Superman’s mom (Diane Lane) appears throughout the film continuously offering consolation and encouragement. “Nice suit, son.” She says acceptingly after he re-emerges from consummate anonymity, never questioning his decision to start saving the world, (or the necessity of wearing a cape to do so.) We see her docility to her son’s decisions as a consistent aspect of her character, during Clark’s childhood especially when she comes to console him as he slowly acclimates to his abilities.
It is critical for us to know her if we are to understand Superman’s own compassion for the world he dedicates his life to saving. The closeness between mother and son is evident throughout the film and nothing ticks the guy in the blue off more than when some military general from space tries to mess with her.
Where am I going with this? Well, only this: we parents who are so concerned with being superman or superwoman are really getting it wrong. Really we are raising them and, as the dynamic of the Holy Family shows, and Man of Steel gets right, it’s not in trying to accomplish magnificent feats (though those are accomplished along the way, it seems) it’s in the selfless, sacrificial dynamic of the family.
In other words, the world may need Superman, but even Superman needs his mom.
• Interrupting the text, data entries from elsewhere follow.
N 4.546 9.541 11.379
N 8.72 10.381 11.387
N 7.047 7.873 11.481
H 10.101 8.506 13.345
H 5.915 10.552 13.327
H 4.337 6.909 13.623
Ga 7.334 8.175 13.597
H 6.596 5.682 13.943
H 9.717 5.982 13.946
H 8.381 0.434 13.966
C 9.33 8.139 14.049
C 6.549 10.015 14.059
C 6.369 6.634 14.459
C 4.855 6.808 14.596
C 7.55 0.223 14.66
C 9.802 6.815 14.662
H 9.335 8.932 14.818
H 5.797 9.726 14.816
H 7.073 1.185 14.914
H 0.072 6.864 14.985
H 4.373 5.951 15.1
H 4.601 7.711 15.173
H 6.82 6.529 15.461
H 9.207 6.543 15.546
H 8.005 10.62 15.584

A slab (C6GaH15N52Ti52), relaxed in vdW-DF2 with the first 52 atoms held:
126
Lattice="11.0371 0 0 0 11.0371 0 0 0 27.6696" pbc="T T F"
N 0 0 5.124
Ti 2.122 0.424 5.124
N 4.245 0.849 5.124
Ti 6.367 1.274 5.124
N 8.491 1.698 5.124
Ti 10.613 2.122 5.124
N 1.698 2.547 5.124
Ti 3.821 2.972 5.124
N 5.943 3.396 5.124
Ti 8.065 3.821 5.124
N 10.188 4.245 5.124
Ti 1.274 4.67 5.124
N 3.396 5.094 5.124
Ti 5.519 5.519 5.124
N 7.641 5.943 5.124
Ti 9.763 6.367 5.124
N 0.849 6.792 5.124
Ti 2.972 7.217 5.124
N 5.094 7.641 5.124
Ti 7.217 8.065 5.124
N 9.339 8.491 5.124
Ti 0.424 8.915 5.124
N 2.547 9.339 5.124
Ti 4.67 9.763 5.124
N 6.792 10.188 5.124
Ti 8.915 10.613 5.124
Ti 0 0 7.288
N 2.122 0.424 7.288
Ti 4.245 0.849 7.288
N 6.367 1.274 7.288
Ti 8.491 1.698 7.288
N 10.613 2.122 7.288
Ti 1.698 2.547 7.288
N 3.821 2.972 7.288
Ti 5.943 3.396 7.288
N 8.065 3.821 7.288
Ti 10.188 4.245 7.288
N 1.274 4.67 7.288
Ti 3.396 5.094 7.288
N 5.519 5.519 7.288
Ti 7.641 5.943 7.288
N 9.763 6.367 7.288
Ti 0.849 6.792 7.288
N 2.972 7.217 7.288
Ti 5.094 7.641 7.288
N 7.217 8.065 7.288
Ti 9.339 8.491 7.288
N 0.424 8.915 7.288
Ti 2.547 9.339 7.288
N 4.67 9.763 7.288
Ti 6.792 10.188 7.288
N 8.915 10.613 7.288
Ti 2.123 0.427 9.44
Ti 10.613 2.121 9.442
Ti 3.818 2.972 9.441
Ti 8.064 3.827 9.449
Ti 1.271 4.665 9.441
Ti 5.523 5.526 9.448
Ti 2.976 7.216 9.445
Ti 0.408 8.913 9.449
N 11.034 0 9.477
N 4.245 0.848 9.475
Ti 6.371 1.259 9.453
N 8.49 1.697 9.48
N 1.696 2.547 9.475
N 5.944 3.393 9.478
N 10.186 4.247 9.477
N 3.397 5.093 9.473
N 7.64 5.946 9.481
Ti 9.755 6.379 9.461
N 0.85 6.791 9.474
N 5.098 7.644 9.477
Ti 7.228 8.076 9.499
N 9.338 8.489 9.479
N 2.547 9.339 9.477
Ti 4.687 9.762 9.455
N 6.795 10.186 9.479
Ti 8.904 10.596 9.47
Ti 0.002 0.017 11.508
Ti 4.227 0.852 11.506
Ti 8.497 1.71 11.514
Ti 1.694 2.55 11.512
Ti 5.938 3.382 11.509
Ti 10.193 4.249 11.511
Ti 3.401 5.081 11.506
Ti 7.631 5.906 11.523
Ti 0.872 6.779 11.504
Ti 5.054 7.632 11.514
Ti 2.539 9.346 11.506
N 2.121 0.428 11.647
N 6.362 1.279 11.643
N 10.615 2.125 11.649
N 3.817 2.97 11.648
N 1.275 4.667 11.647
N 5.511 5.509 11.629
N 9.773 6.358 11.633
N 2.972 7.213 11.648
Ti 9.387 8.487 11.558
N 0.439 8.916 11.628
N 4.653 9.764 11.63
Ti 6.778 10.22 11.552
N 8.922 10.626 11.646
N 8.063 3.821 11.657
N 7.214 8.059 11.771
H 10.241 8.717 13.75
H 6.085 10.618 13.737
H 4.544 6.953 14.111
Ga 7.517 8.301 14.11
H 6.834 5.743 14.242
H 10.03 6.196 14.37
C 9.555 8.338 14.516
H 8.389 0.369 14.593
C 6.612 10.115 14.557
C 6.6 6.625 14.852
C 5.073 6.743 15.049
C 10.115 7.016 15.089
C 7.549 0.099 15.242
H 5.794 9.835 15.233
H 9.59 9.121 15.283
H 0.137 7.107 15.358
H 7.02 1.023 15.501
H 4.633 5.824 15.453
H 4.823 7.555 15.737
H 7.082 6.441 15.82
H 9.577 6.714 15.991
H 7.974 10.735 16.166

And his dad, for that matter. As did Christ.
And as did my own son who was a horrible mess the other night. It was the sight of my sick baby wearing his Superman pajamas as he battled through a stomach bug that inspired this column. For, though my husband was the hero that night as he dealt with cleaning him and the disaster on the bathroom floor up, who do you think the little guy asked for?
You know it: he called for his mama.
“I need to go to mommy.” “I want momma.” He chanted until my husband let him come sailing into bed with me (It’s a bird! it’s a plane!) where he stayed until the morning. I can only hope and pray that he and all of my children will continue to still seek out my consolation as their mother throughout their lives.
For what it’s worth to every mom out there – you may not feel like it but you are the hero for Superman and Supergirl and every other child in this world. And the family really is the place where virtue is cultivated. I will let our beautiful Catechism sum up for me as I sign off to go tend to my superheroes (and does anyone know of a good pattern for a cape out there? If so please leave in the comment box!):
The Christian family is a communion of persons, a sign and image of the communion of the Father and the Son in the Holy Spirit. In the procreation and education of children it reflects the Father’s work of creation. It is called to partake of the prayer and sacrifice of Christ.